AIM OF THE TASK
Your answer should consist of all lines in the listing that hold the word "about".

TASK INPUTS
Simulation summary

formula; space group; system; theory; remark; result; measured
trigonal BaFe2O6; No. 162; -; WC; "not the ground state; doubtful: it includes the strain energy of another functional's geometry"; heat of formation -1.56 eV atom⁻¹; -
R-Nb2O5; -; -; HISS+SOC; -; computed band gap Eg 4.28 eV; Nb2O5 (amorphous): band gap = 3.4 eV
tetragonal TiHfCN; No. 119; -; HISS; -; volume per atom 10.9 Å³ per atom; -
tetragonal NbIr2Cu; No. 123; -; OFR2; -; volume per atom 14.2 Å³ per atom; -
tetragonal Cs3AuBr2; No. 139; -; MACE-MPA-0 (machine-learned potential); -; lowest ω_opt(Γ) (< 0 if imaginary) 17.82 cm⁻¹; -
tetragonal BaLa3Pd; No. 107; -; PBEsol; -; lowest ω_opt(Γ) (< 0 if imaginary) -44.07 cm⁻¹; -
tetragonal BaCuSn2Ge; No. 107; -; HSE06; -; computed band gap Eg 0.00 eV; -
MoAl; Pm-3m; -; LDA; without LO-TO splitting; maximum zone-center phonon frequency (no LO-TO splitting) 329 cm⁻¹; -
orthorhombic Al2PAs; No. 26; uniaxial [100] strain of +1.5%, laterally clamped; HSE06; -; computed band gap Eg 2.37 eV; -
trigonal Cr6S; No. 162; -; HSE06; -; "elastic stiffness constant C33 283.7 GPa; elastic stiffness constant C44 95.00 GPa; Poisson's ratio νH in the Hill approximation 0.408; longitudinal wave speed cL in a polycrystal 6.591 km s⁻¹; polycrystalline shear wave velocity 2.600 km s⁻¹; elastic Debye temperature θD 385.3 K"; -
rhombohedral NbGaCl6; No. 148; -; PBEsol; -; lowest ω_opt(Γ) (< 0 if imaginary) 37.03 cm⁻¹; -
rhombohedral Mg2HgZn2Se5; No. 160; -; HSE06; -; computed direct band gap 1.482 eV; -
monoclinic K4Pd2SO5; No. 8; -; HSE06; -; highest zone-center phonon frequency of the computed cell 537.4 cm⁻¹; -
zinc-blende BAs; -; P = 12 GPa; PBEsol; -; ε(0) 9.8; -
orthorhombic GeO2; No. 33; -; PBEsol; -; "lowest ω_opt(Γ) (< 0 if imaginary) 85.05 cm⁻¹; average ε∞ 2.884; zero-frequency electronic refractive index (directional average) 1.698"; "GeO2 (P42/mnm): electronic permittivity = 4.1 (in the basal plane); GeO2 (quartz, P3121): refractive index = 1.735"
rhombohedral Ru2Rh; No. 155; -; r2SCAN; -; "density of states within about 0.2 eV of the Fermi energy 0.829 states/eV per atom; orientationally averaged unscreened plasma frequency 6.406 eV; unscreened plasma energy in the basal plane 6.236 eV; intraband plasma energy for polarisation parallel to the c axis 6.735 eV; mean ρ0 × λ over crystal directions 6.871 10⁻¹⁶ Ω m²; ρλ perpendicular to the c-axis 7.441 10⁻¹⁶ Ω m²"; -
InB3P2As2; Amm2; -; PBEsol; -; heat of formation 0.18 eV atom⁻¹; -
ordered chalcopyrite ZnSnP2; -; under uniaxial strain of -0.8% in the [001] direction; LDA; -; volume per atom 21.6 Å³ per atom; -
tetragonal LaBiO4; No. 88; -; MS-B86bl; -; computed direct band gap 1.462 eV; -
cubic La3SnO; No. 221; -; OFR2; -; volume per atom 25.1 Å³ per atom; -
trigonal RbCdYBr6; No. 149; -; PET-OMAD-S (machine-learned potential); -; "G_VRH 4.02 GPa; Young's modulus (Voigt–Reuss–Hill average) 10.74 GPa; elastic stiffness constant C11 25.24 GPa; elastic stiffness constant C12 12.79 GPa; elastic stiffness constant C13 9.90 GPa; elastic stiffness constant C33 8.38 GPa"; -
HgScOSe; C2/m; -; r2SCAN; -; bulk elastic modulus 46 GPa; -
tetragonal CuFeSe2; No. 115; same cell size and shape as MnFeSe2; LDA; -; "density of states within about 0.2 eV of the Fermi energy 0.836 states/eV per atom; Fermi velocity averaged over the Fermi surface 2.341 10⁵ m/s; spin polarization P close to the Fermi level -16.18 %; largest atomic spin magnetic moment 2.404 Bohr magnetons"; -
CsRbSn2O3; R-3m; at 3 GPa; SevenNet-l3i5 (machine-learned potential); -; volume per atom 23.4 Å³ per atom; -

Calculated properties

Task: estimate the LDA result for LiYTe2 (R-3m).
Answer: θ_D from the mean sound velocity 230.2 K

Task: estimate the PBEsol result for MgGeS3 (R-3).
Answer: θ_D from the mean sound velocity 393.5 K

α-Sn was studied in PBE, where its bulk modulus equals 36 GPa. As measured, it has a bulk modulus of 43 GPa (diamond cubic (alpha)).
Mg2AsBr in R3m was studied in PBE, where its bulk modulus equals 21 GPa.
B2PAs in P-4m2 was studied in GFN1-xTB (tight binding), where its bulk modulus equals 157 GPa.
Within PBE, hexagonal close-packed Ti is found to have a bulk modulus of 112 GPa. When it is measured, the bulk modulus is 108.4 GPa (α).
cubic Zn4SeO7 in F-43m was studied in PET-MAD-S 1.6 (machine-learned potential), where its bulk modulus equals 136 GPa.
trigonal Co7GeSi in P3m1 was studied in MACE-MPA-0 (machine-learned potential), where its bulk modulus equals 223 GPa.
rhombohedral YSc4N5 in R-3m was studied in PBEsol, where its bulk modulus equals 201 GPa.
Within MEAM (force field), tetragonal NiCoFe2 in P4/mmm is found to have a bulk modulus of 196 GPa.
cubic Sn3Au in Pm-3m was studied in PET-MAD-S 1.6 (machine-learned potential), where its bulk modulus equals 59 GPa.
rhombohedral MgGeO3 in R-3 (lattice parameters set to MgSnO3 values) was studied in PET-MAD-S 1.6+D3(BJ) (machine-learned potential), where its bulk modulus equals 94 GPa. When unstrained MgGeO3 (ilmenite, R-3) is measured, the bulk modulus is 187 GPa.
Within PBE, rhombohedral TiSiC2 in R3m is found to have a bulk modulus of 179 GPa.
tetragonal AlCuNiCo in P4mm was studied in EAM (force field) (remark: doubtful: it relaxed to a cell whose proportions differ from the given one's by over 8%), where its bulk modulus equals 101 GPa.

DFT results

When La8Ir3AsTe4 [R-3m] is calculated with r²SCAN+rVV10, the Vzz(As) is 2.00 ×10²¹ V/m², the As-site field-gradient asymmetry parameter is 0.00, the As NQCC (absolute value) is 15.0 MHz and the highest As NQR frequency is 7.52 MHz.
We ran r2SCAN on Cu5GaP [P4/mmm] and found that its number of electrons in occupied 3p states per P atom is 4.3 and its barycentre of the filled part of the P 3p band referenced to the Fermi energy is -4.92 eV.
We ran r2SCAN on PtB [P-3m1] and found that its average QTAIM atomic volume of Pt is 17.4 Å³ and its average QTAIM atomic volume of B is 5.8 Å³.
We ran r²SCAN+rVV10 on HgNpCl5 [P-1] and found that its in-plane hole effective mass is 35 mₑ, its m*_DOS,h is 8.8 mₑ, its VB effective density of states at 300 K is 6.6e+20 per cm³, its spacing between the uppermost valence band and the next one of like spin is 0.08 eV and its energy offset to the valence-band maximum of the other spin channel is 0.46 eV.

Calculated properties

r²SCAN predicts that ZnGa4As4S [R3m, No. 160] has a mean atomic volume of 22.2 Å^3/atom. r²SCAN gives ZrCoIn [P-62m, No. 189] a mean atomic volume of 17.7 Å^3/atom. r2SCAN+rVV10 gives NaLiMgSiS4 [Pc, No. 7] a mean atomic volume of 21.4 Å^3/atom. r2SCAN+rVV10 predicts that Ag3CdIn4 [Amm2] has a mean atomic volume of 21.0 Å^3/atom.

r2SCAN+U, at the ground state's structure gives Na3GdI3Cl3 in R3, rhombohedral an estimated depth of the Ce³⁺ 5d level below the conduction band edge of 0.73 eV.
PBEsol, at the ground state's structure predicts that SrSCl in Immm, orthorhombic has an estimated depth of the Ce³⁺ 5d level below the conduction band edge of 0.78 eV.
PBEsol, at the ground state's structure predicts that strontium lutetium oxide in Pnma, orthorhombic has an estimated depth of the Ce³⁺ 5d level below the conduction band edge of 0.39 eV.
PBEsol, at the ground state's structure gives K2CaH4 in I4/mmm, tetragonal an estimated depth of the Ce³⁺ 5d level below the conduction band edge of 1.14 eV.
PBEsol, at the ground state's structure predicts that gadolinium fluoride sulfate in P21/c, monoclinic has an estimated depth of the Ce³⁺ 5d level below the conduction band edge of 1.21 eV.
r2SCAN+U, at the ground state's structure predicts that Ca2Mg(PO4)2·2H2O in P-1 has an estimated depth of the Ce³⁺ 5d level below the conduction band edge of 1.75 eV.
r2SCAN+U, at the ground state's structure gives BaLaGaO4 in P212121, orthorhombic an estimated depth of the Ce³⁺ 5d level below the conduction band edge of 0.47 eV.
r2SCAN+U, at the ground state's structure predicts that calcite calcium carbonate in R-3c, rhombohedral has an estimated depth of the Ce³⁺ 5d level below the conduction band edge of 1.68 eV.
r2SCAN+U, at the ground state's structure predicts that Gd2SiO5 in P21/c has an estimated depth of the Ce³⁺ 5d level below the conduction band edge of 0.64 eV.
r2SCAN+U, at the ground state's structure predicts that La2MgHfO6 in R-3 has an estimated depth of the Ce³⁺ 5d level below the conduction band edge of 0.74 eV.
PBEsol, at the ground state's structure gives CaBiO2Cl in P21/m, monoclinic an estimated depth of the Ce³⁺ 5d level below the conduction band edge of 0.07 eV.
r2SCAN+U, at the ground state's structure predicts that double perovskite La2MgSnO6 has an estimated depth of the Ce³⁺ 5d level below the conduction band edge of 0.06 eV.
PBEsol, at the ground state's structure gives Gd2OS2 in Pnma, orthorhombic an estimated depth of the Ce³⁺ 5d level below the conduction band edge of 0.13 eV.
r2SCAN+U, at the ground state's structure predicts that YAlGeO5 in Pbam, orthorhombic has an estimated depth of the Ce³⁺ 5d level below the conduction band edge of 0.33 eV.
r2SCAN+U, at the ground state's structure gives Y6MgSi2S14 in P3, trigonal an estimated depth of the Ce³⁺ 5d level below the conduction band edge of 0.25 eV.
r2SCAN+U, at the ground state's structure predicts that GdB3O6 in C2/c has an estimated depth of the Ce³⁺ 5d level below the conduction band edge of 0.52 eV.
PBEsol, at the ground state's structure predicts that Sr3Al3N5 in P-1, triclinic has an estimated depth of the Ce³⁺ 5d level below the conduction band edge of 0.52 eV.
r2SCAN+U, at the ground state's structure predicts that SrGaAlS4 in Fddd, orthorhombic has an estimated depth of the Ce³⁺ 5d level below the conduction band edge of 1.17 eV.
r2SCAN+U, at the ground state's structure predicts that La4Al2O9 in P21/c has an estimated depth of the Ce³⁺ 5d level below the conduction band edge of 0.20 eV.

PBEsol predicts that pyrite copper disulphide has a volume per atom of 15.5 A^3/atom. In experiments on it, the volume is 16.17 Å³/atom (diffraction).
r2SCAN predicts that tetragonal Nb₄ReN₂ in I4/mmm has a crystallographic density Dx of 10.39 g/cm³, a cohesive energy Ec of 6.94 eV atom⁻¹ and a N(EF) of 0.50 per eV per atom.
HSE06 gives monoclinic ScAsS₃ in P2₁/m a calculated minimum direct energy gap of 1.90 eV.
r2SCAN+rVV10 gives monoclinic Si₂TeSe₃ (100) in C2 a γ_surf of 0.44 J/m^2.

EXPECTED OUTPUT
rhombohedral Ru2Rh; No. 155; -; r2SCAN; -; "density of states within about 0.2 eV of the Fermi energy 0.829 states/eV per atom; orientationally averaged unscreened plasma frequency 6.406 eV; unscreened plasma energy in the basal plane 6.236 eV; intraband plasma energy for polarisation parallel to the c axis 6.735 eV; mean ρ0 × λ over crystal directions 6.871 10⁻¹⁶ Ω m²; ρλ perpendicular to the c-axis 7.441 10⁻¹⁶ Ω m²"; -
tetragonal CuFeSe2; No. 115; same cell size and shape as MnFeSe2; LDA; -; "density of states within about 0.2 eV of the Fermi energy 0.836 states/eV per atom; Fermi velocity averaged over the Fermi surface 2.341 10⁵ m/s; spin polarization P close to the Fermi level -16.18 %; largest atomic spin magnetic moment 2.404 Bohr magnetons"; -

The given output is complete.